In the same period, New Yorkers for Economic Growth and Open Markets, an advocacy group of grocers, winery owners, farmers and some liquor retailers in favor of the proposal, received $76,195 from supporters but contributed just $5,000 to state-level politicians.
Asked why grocery chains had not contributed more vigorously in 2009, Paul Speranza, the vice chairman and general counsel for Wegman's said, "To date, we have spent money on PR firms and government relations firms, but we haven't done that with respect to actual politicians. Our view is that our story is so compelling that we're hoping that that is sufficient."
Other groups in favor of wine sales have also made contributions. The New York Farm Bureau and the Food Industry PAC together gave $6,400, and the Business Council of New York State, which represents both corporate and small enterprises, gave $40,525 through its PAC.
Many wine and spirits companies have been very active donors while maintaining official neutrality in the fight. Gallo made no donations in New York in 2009. But Rochester-based Constellation Brands, the second-largest wine producer in the country by volume, donated $60,574 to state-level politicians and party committees through eight different branches of the company. (Donations from a single corporate entity are limited to $5,000 per year in total.) Constellation has both wines and spirits in its portfolio and has stayed neutral in the debate. "We support both the distributors and the retailers as well as the grocery stores," said Angie Blackwell, director of media relations.
The North American branch of Diageo, the world's largest alcohol company, has publicly backed the Last Store on Main Street and promised to oppose Paterson's proposal. Diageo is also a major donor in New York, with $120,900 in state-level contributions in 2009, up from $50,250 in 2007. Of that, $113,000 went to the Democratic Senate and Assembly Housekeeping Committee Accounts, which, as party building and maintenance accounts, can accept unlimited money from corporations. Distributor Southern Wine & Sprits contributed $16,500 in 2009, and Pernod Ricard and Brown-Forman together gave $3,000. A representative from Southern declined to comment on the company's stance on the issue.
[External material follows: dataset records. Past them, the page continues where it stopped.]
DFT results

compound  space group  case  method  remark  result
V4InC2Sb  P-6m2, #187  -  PBEsol+DMFT  -  largest paramagnetic-state d-shell local moment at long times 0.234 Bohr magnetons; largest instantaneous d-shell magnetic moment 1.820 Bohr magnetons
Ag3AuIn4Sn4  P-43m, #215  -  r2SCAN meta-GGA  -  enthalpy of formation -0.04 eV/atom
(10-10)-oriented Fe6SiGe2 surface  P-62m, #189  11.2 Å film  SevenNet-0 (machine-learned potential)  -  surface energy γ 1.45 J/m²
Fe7Ni  P4/mmm, #123  ruthenium-for-iron substitution (Ru(Fe)) (site 2 of 3), 1 in 28  r2SCAN meta-GGA  -  density of states within about 0.4 eV of the Fermi energy 0.883 states/eV per atom; spin polarisation in the vicinity of the Fermi level -54.44 %; total spin moment per cell 73.65 Bohr magnetons; max. atomic spin moment ms 2.655 Bohr magnetons
BaMn2PAs  I4mm  (100) surface, 7.6 Å film  DFT (PBEsol)  -  calculated E_gap 0.00 eV
Ca2LaBiO6  R-3, #148  -  DFT (PBEsol)  -  enthalpy of formation -2.44 eV/atom
Ca3Zn9In2Ga  Fmm2, #42  -  optB88-vdW  doubtful: it includes the strain energy of another functional's geometry  enthalpy of formation -0.29 eV/atom
Cs4Sn3PbBr12  I4/m, #87  -  MACE-MPA-0 (machine-learned potential)  -  enthalpy of formation -1.41 eV/atom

Caught in the middle are New York's 270 wineries. According to a study by Cornell professor Bradley Rickard, their revenues could grow anywhere between zero and 50 percent if the proposal passes, with the likeliest scenarios providing a 15 percent boost. Many vintners feel expansion is impossible unless they have more outlets to reach customers, but many are also sympathetic to the wine stores that have supported them in the past.
The wineries have little money speaking for them in Albany; together, they made less than $4,000 in state-level political contributions in 2009. Indeed, few have the revenues for such discretionary spending. "The quality of our wine continues to improve but the volume of our production has been fairly stagnant," said Peter Gregg, spokesman for the New York Farm Bureau. "If this were to go through, there are some wineries that have said they would have to triple their capacity to keep up with the demand. It'll create thousands of jobs in upstate New York, which desperately needs new economic stimulus."
Recent polls show that roughly 60 percent of New Yorkers support the idea of wine sales in grocery stores. But this is a measure that will live or die depending on the 213 citizens in the legislature and the governor's mansion. And as the donations show, constituents with the deepest pockets appear to have the loudest voices in this fight.